Drought and food crisis
Niger is facing a food crisis similar to the 1984 crisis still remembered today. The 2009 agro-pastoralist season in Niger has been characterized by low levels of rain, leading to limited agricultural and fodder productions, well below the food needs of the populations and of the livestock. The poor harvests of 2010 have resulted in an increase of food prices, notably for cereals. Combined with the decrease of the purchasing power induced by the low production of basic crops such as niebe and peanut as well as with the falling value of livestock, these poor harvests have limited the capacity of most households to buy farming products and are thus condemned to famine.
Around 60% of the population, 8 million persons, threatened by the famine
In December 2009, a governmental survey focusing on the needs of the households showed that 7,8 million persons (58,2% of the population) were food insecure.

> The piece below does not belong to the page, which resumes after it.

Calculated properties

rutile germanium oxide [P42/mnm, #136], biaxial ε∥ = +1.6%, (001) plane by GW (G₀W₀@PBE) -> calculated band gap 4.0 eV; vs experiment: unstrained GeO2 (rutile, P42/mnm): optical gap 5.35 eV (direct-allowed transition)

Calculated properties

trigonal TaGaN2 [P3m1, no. 156], at the lattice parameters of TaAlN2 by r²SCAN+D3(BJ)-ATM => bulk resistivity × MFP, basal plane 16.40 10⁻¹⁶ Ω m², ρλ along the c-axis 9.536 10⁻¹⁶ Ω m²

National authorities in Niger then declared the country to be in a situation of "critical food insecurity", calling for large scale food and nutritional interventions.
Despite this first warning, humanitarian relief has not been sufficient and a new governmental survey, published in partnership with the WFP in May 2010, shows that the situation has worsen in the course of a few months, stressing that new areas are strongly affected by the famine, such as the departments of Ouallam and Tillabéri, only 200 kilometers away from the capital city Niamey. More than 8 million people are facing today the threat of a famine according to the results of this survey.

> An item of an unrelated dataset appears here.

Crystal	Symmetry	Method	Enthalpy of formation [eV/atom]
In4GaTe5	C2/m, no. 12	PBEsol	-0.27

Children under five are the first victims
In view of this global food crisis, the first persons affected are children under five whose nutritional status has dramatically deteriorated in all of the central and southern regions. According to the results of a joint survey by UNICEF, WFP and the government in June 2009, the rate of acute malnutrition at national level is 12.3%. Less than half of the population (41%) has access to basic health services and one child out of five dies before reaching the age of 5.
Emergency food distributions and malnutrition prevention, key in ACTED's proposed relief intervention
The assessments conducted by ACTED have stressed the emergency of the situation, notably regarding the dramatic health condition of the populations living in villages in the desert, which is dire for children under 10 years old.
ACTED is working on the implementation of a voucher for food distribution project to allow most vulnerable households to get food items and to meet their basic needs in the short term. ACTED is also ready to intervene in the sector of malnutrition prevention for children under five as well as for pregnant and breast-feeding women, who even before the crises were severely affected as 40% of the children under five suffer from chronic malnutrition in Niger.